As gas prices rise, decades-long trends in transportation in the U.S. are reversing. Public transit ridership in 2007 hit its highest rate in fifty years, while driving miles are on the decline for the first time since 1980. Americans drove fewer miles in May 2008 than the previous May, and that 3.7% decrease is the third-largest on record (the largest was the 4.3% drop between March 2007 and March 2008.)Yet as drivers give up their cars and turn to public transit, transit agencies are struggling with underfunding and increased fuel costs, and many are responding by decreasing service and increasing fares:
More than 90 percent of public-transit officials report that their ridership is up over the past three years, according to a survey released [in June] by the American Public Transportation Association (APTA). And more than 90 percent credited the sky-high gasoline prices.At the same time, many transit agencies find themselves squeezed by the higher fuel prices and smaller local government subsidies, which are shrinking because of the economic downturn. Almost 70 percent have had to raise fares, and some have even been forced to curtail services to cope with the high energy prices, even as the demand is increasing.

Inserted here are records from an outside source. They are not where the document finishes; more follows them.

{"compound": "Cu2SiSe3", "space_group": "Cmc21", "method": "HSE06", "a [angstrom]": 11.64, "lattice constant b [angstrom]": 6.777, "cell length c [angstrom]": 6.408, "mass density [g cm⁻³]": 5.150, "mean NN distance [angstrom]": 2.316, "shortest interatomic distance [angstrom]": 2.243, "measured": "Cu2SiSe3 (β, monoclinic, Cc): density 5.15 g/cm³"}
{"compound": "D024 TiPt3", "space_group": "P63/mmc", "system": "Y on the Ti site (Y_Ti) (site 2 of 2), 1 of 12 replaced", "method": "r2SCAN", "a [angstrom]": 5.575, "cell length c [angstrom]": 9.064, "mean dopant–neighbour distance over the 12 closest atoms [angstrom]": 2.864, "relative change in volume per atom [%]": 1.137}
{"compound": "Ba2Nb5O9", "space_group": "P4/mmm", "system": "Ag on the Nb site (Ag_Nb) (5-fold site), 1 of 10 replaced", "method": "PBEsol+DMFT", "largest paramagnetic-state d-shell local moment at long times [Bohr magnetons]": 0.140, "largest instantaneous d-shell magnetic moment [Bohr magnetons]": 1.550}
{"compound": "BaI2O6", "space_group": "C2/c", "system": "(110) surface, 12.3 Å film", "method": "r2SCAN", "specific surface energy [J/m2]": 0.32}
{"compound": "Hf5TaC4N2", "space_group": "P-3m1", "system": "Na on the Hf site (Na_Hf) (site 3 of 3), 1 of 15 replaced", "method": "HISS", "mean density of states in a window of roughly ±0.4 eV centred on EF [states/eV per atom]": 0.144}
{"compound": "Li2TlCl3", "space_group": "P-4m2", "method": "HISS", "CBM effective mass [mₑ]": 0.76}
{"compound": "Co3PdNi2", "space_group": "P3m1", "system": "(11-20) surface, 3.8 Å thick layer", "method": "HSE06", "remark": "doubtful: it includes the strain energy of another functional's geometry", "specific surface energy [J/m2]": 1.37}
{"compound": "antimony selenoiodide", "space_group": "Pnma", "system": "Te on the I site (Te_I), doped with 25% tellurium", "method": "r2SCAN+D3(BJ)", "a [angstrom]": 8.920, "lattice constant b [angstrom]": 4.038, "cell length c [angstrom]": 10.55, "mean dopant–neighbour distance over the 2 closest atoms [angstrom]": 2.902, "relative change in volume per atom [%]": -1.316}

First-principles data

Within SOGGA11-X, KNaLiAg3P2 (R3m) (on the lattice of KNaLiAu3P2) (remark: doubtful) is found to have an optical reflectance for 589 nm light of 23.22 % and an optical constant k at λ = 589 nm of 0.000.
tetragonal CsSrP (#129) (cell parameters taken from CsCaP) was studied in MACE-MPA-0 (machine-learned potential), where its arithmetic mean of the Voigt and Reuss shear moduli equals 13.14 GPa, its isotropic Young's modulus in the Voigt–Reuss–Hill (VRH) scheme equals 35.75 GPa, its elastic tensor component C11 equals 73.70 GPa, its elastic tensor component C12 equals 30.34 GPa, its elastic tensor component C13 equals 31.19 GPa and its elastic tensor component C33 equals 55.08 GPa.
Within GGA-PBEsol, CuPt-ordered GaP0.5As0.5 (at 2 GPa) is found to have a cell volume per atom of 20.8 Å^3/atom.
hexagonal ruthenium triiodide (#193) ([0001], [1-100] shear strain component = +4.5%) was studied in r²SCAN+D3(BJ), where its average nearest-neighbor distance equals 2.683 angstrom, its minimum first-shell distance around Ru equals 2.682 angstrom and its maximum first-shell bond length around ruthenium equals 2.688 angstrom.
Within vdW-DF3-opt1, tetragonal Ti2RuNiSb2 (#122) is found to have a hole effective mass m_h* harmonically averaged over directions of 0.764 m₀.
hexagonal ordered BCl1.5I1.5 (#174) (at 1 GPa) was studied in G0W0+BSE, where its exciton binding energy (lowest direct state) equals 1.798 eV, its lowest bright exciton energy equals 3.996 eV and its index of refraction at 589 nm (excitons included) equals 1.889.
rhombohedral ordered Zr0.5Ti0.5NiSi (#160) was studied in HSE, where its elastic tensor component C33 equals 298.0 GPa, its elastic tensor component C44 equals 94.04 GPa, its Poisson's ratio (Voigt–Reuss–Hill average) equals 0.255, its longitudinal sound velocity v_l (polycrystalline) equals 7.184 km/s, its isotropic aggregate V_S equals 4.120 km/s and its Debye temperature Θ_D from the average sound velocity equals 552.1 K.
Within TPSS, trigonal InBP2 (#156) ((0001) biaxial strain, ε = +1.5%) is found to have a density of states within about 0.2 eV of the Fermi energy of 0.093 states/eV per atom.
Within GGA-PBEsol, trigonal diboron triselenide (#152) is found to have a hole effective mass m_h* harmonically averaged over directions of 1.474 m₀.
tetragonal TiTaRu2Si4 (#99) was studied in AM05, where its density of states within about 0.2 eV of the Fermi energy equals 0.647 states/eV per atom.
Within SevenNet-l3i5 (machine-learned potential), hcp lutecium (uniaxially strained by -0.75% along [11-20]) is found to have an elastic strain energy of 0.195 meV/atom and a uniaxial stress (tension positive) of -0.285 GPa.
Within r²SCAN, orthorhombic CaMgLa2O5 (#71) is found to have an E_f of -3.26 eV atom⁻¹.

r2SCAN+rVV10 with HSE06 band edges run on F-43m ScPtSb(110) covered by Cm B4C(010) finished: ΔEv (B4C relative to ScPtSb) = -1.65 eV, ΔEc (B4C relative to ScPtSb) = 1.35 eV
r2SCAN+rVV10 with HSE06 band edges run on P-4m2 InGaSb2(100) [zincblende (110)] covered by Pnma Sr2Si(100) finished: ΔEv (Sr2Si relative to InGaSb2) = -0.38 eV, ΔEc (Sr2Si relative to InGaSb2) = 0.30 eV
r2SCAN+rVV10 run on Pb(111) bonded to Ti5Si3(10−10) finished: interface separation energy = 1.47 J/m2, work of adhesion (limited to the metal's work of cohesion) = 0.93 J/m2, contact angle θ = 0 degrees, equilibrium interface separation deq = 2.27 Å
r2SCAN+rVV10 run on P-3m1 Ta2C(0001) on top of R-3m PtTe(0001) finished: work of separation per unit area = 2.35 J/m2, shortest nearest-neighbor distance across the interface = 2.68 Å, contact potential difference = 0.31 eV
r2SCAN+rVV10 with HSE06 band edges run on P63/mmc Ti(10-10) on P-4m2 Si3Ge(210) [diamond structure (310)] (remark: this method failed a lab check: a barrier's change between two metals on one substrate) finished: Schottky barrier Φn = 0.35 eV, Schottky barrier Φp = 0.48 eV
r2SCAN+rVV10 run on Fm-3m Ir2P(110) on top of Pnma GdScO3(100) (remark: this method failed a lab check: work of separation) finished: work of separation per unit area = 1.70 J/m2
r2SCAN+rVV10 run on Fm-3m Li2Te(111) on P-4m2 AlGaAs2(100) [zincblende (110)] finished: work of separation per unit area = 0.43 J/m2, shortest nearest-neighbor distance across the interface = 2.47 Å, dipole potential step across the interface = -1.48 eV
r²SCAN run on Ti3Sb/Si(111) metal-semiconductor junction finished: interfacial energy = -0.13 J/m2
compound & space group & system & functional & remark & result \\
\hline
Sr$_6$Mn$_5$O$_{15}$ & R32 & at a temperature of 300 K & r²SCAN+U & - & lattice thermal conductivity (a) 1.4 W/(m K); lattice thermal conductivity (b) 1.4 W/(m K); lattice thermal conductivity (c) 3.3 W/(m K) \\
NH$_4$V(NH$_3$)O(PO$_4$) & P2$_1$ & - & r²SCAN+U+rVV10 & - & calculated non-polar reference's band gap 2.01 eV \\
ordered InAs$_{0.25}$P$_{0.75}$ & P$\bar{4}$3m & - & r2SCAN & - & Frohlich binding (hole) 10 meV; Frohlich binding (electron) 4 meV \\
TaSb$_3$O$_8$ & Pc & - & r2SCAN & signs depend on the cell's orientation & second-harmonic coefficient (d32) 2.64 pm/V; second-harmonic coefficient (d13) -1.62 pm/V; second-harmonic coefficient (d33) -1.17 pm/V; second-harmonic coefficient (d11) -1.06 pm/V; second-harmonic coefficient (d12) -0.73 pm/V; second-harmonic coefficient (d31) 0.18 pm/V \\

At the PBE level, Co3MnFeSi3 (space group P-31m, trigonal) shows a net magnetic moment of 0.63 μB/atom.

According to RPBE, BiTaO4 (space group Cmmm) (remark: doubtful: it includes the strain energy of another functional's geometry) has a formation energy of -1.95 eV/atom.

According to PBEsol, LiLaCdP2 (space group Pmmm, orthorhombic) (P = 2.5 GPa) has a computed band gap of 0.00 eV.

At the LDA level, Al3AsSb2 (space group P3m1, trigonal) shows a hole mass (harmonic mean over directions) of 0.164 m_e.

According to r2SCAN+D3(BJ), ordered AlP0.5Sb0.5 (space group R3m, rhombohedral) (P = 8 GPa) has a volume of 22.2 Å³/atom.

At the PBEsol level, Sr3Al2Sn2 (space group Immm, orthorhombic) (biaxially strained by +4.5% in the (001) plane) shows a longest distance from Sn to its first shell of neighbours of 2.764 Å and a strain normal to the (001) plane of -2.147 %.

At the PET-OMat-S (machine-learned potential) level, HfWTi2O8 (space group Cmm2) shows a lowest optical phonon at the zone centre (negative if imaginary) of -240.3 cm⁻¹.

Measurements on unstrained GaAs0.5Sb0.5 (alloy, F-43m) find a band gap of 0.81 eV. At the optB88-vdW level, CuAu-I-type GaAs0.5Sb0.5 (in the unit cell of In2AsSb) shows a computed band gap of 0.00 eV.

According to PBEsol, ordered Zr0.2Ti0.8N (space group I4/m, tetragonal) (-1.5% [100] uniaxial strain) has a density of states within about 0.2 eV of the Fermi level of 0.422 states/eV per atom, an energy relative to the unstrained cell of 3.534 meV/atom and a uniaxial stress, positive in tension of -7.955 GPa.

At the PET-OMat-S (machine-learned potential) level, ordered Ge1.5Si1.5N4 (space group Imm2, orthorhombic) (-3% [100] uniaxial strain) shows an energy relative to the unstrained cell of 13.72 meV/atom and a uniaxial stress, positive in tension of -16.09 GPa.

At the PBE level, La2FeAlO6 (space group P4/mmm, tetragonal) (P = 5 GPa) shows a density of states within about 0.2 eV of the Fermi level of 0.256 states/eV per atom and a spin polarisation near the Fermi level of -57.20 %.

At the PET-OMat-S (machine-learned potential) level, Sr2TiRuO6 (space group P4/mmm) (+3.6% biaxial strain in the (100) plane, other dimensions held) shows an energy relative to the unstrained cell of 34.74 meV/atom and a mean in-plane stress, positive in tension of 11.47 GPa.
At the LDA level, Cu2C3S3 (space group P-1) shows a calculated electronic band gap of 0.00 eV.

According to MS2, Hf2GeSiO8 (space group I-4, no. 82) (remark: doubtful) has a directional harmonic mean hole mass ⟨1/mh*⟩⁻¹ of 1.453 mₑ.

At the r²SCAN level, Au2Ca2AsSb (space group P3m1, no. 156) (+3% biaxial strain in the (0001) plane, other dimensions held) shows an average nearest-neighbor distance of 2.895 angstrom, a minimum first-shell distance around Sb of 2.709 angstrom and a longest Sb bond length in the first coordination shell of 2.709 angstrom.

According to rev-vdW-DF2, Ga3AlTeSe3 (space group P3m1) (+0.5% biaxial strain in the (0001) plane) has a calculated lowest direct bandgap of 0.304 eV.

According to MACE-MPA-0 (machine-learned potential), In5TlCu2P4S4 (space group I-42m, no. 121) (remark: without LO-TO splitting) has a highest Γ-point phonon frequency of 314 cm^-1.

According to GGA-PBEsol, ZnZrF6 (zinc hexafluorozirconate) (space group R-3, no. 148) has a crystallographic density Dx of 3.489 g cm⁻³, an average nearest-neighbor distance of 2.003 angstrom, a lattice parameter along the a axis of 5.660 angstrom, a lattice parameter c of 13.93 angstrom and an average distance from the Zn site to its 6 nearest neighbors of 2.019 angstrom.

According to MACE-MPA-0 (machine-learned potential), AlSc3Te6 (space group R-3, no. 148) has a V/N of 29.7 A^3/atom.

At the GGA-PBEsol level, CaNi2As2 (space group P4/nmm) (-4.5% biaxial strain in the (001) plane) shows a V/N of 15.3 A^3/atom.

According to HSE, Al2InP2Sb (space group Imm2, no. 44) has a calculated lowest direct bandgap of 1.266 eV.

According to SevenNet-0 (machine-learned potential), Pd6RuMn2 (space group Fmmm, no. 69) has a V/N of 14.2 A^3/atom.

According to HSE, Bi2UO6 (space group P-3m1, no. 164) (+1.5% biaxial strain in the (0001) plane, other dimensions held) has a calculated lowest direct bandgap of 3.234 eV.

According to HSE, AlTl2MgCa (space group I-4m2, no. 119) has a calculated electronic band gap of 0.00 eV.

According to GGA-PBEsol, PtNi2Co2Fe (space group Cm, no. 8) has a magnetic moment of 1.26 μB/atom.

At the r²SCAN level, Pt3Rh3IrFe2 (space group Cm, no. 8) (remark: not the ground state) shows a DOS within ~0.2 eV of EF of 1.032 states/eV per atom, a spin polarization near EF of 0.36 % and a maximum local spin moment of 3.304 μB.

According to PET-OMat-S (machine-learned potential), Bi6AgCo (space group R-3, no. 148) (on the lattice of CoAgSn6) has a bulk modulus B0 of 97 GPa.

According to r²SCAN, La4AsPTe2 (space group Pmm2, no. 25) has a V/N of 31.5 A^3/atom.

First-principles data

[r2SCAN+rVV10] (010) Al(OH)2Br·2H2O surface [C2/c], outermost layer 2 H, subsurface 2 O, from the bulk band edges: electron affinity = 1.5 eV
[HSE06] barium metasilicate (BaSiO3) [C2/c], (10-1)-oriented surface, outermost layer O, subsurface Ba, from the bulk band edges: electron affinity = 1.1 eV
[HSE06] HgBeS2 [I-42d], (101) surface, ending in half a plane of S over Hg, from the bulk band edges: electron affinity = 4.4 eV
[HSE06] (100) Sr3Cu3P4O16 surface [C2/c], outermost layer Cu, subsurface O, from the bulk band edges: electron affinity = 3.9 eV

"You've got a time in history where these agencies could be tapping a new market and attracting the suburban people who, heretofore, have been less likely to ride [public transit]," says Stephen Reich, director of the Center for Urban Transportation Research at the University of South Florida in Tampa. "Some agencies are even contracting service because of fuel costs and decreasing government support." - Christian Science Monitor
Even if drivers were to pay the full cost of government's investment in highways, they would not come close to paying for the costs driving imposes on other members of society. These "externalities" – including health care costs from air pollution and highway accidents, congestion, and noise—represent a major portion of the cost of driving, and are paid for by the rest of society, not drivers. One recent study estimated the cost of these negative impacts at more than $2 per gallon of gasoline.Most other industrialized countries require drivers to pay fuel taxes that are significantly higher than the cost of providing highway infrastructure. Every European nation except Hungary charges fuel taxes, tolls and user fees that more than cover the cost of providing highways, and in several countries highway users pay enough to cover the social costs of driving as well. - A Better Way to Go
CFTE analyzed more than 200 state and local ballot measures related to transportation since 2000. According to the report, voters in 33 different states have approved 70 percent of all proposed transportation measures generating funding conservatively estimated in the excess of $70 billion. Transportation measures have passed at twice the rate of all ballot measures.
"Few issues have consistently won the confidence and support of voters – regardless of region, community size, or party – as measures supporting public transportation," said CFTE Advisory Board Member Art Guzzetti. "A look at the track record clearly demonstrates the willingness of voters across the nation to support expanded choice and investment with their tax dollars." - Center for Transportation Excellence
And in an October 2007 poll, 49% of respondents thought that improving public transportation was the best long-term solution to reducing traffic in their area, compared to only 21% advocating the building of new roads. 88% approved of improved public transportation as a strategy to reduce energy use (62% strongly approved). And when asked what Congress's top transportation expenditure should be, more respondents (33%) prioritized expanding and improving public transit than those favoring expanding and improving roads (21%) (Source).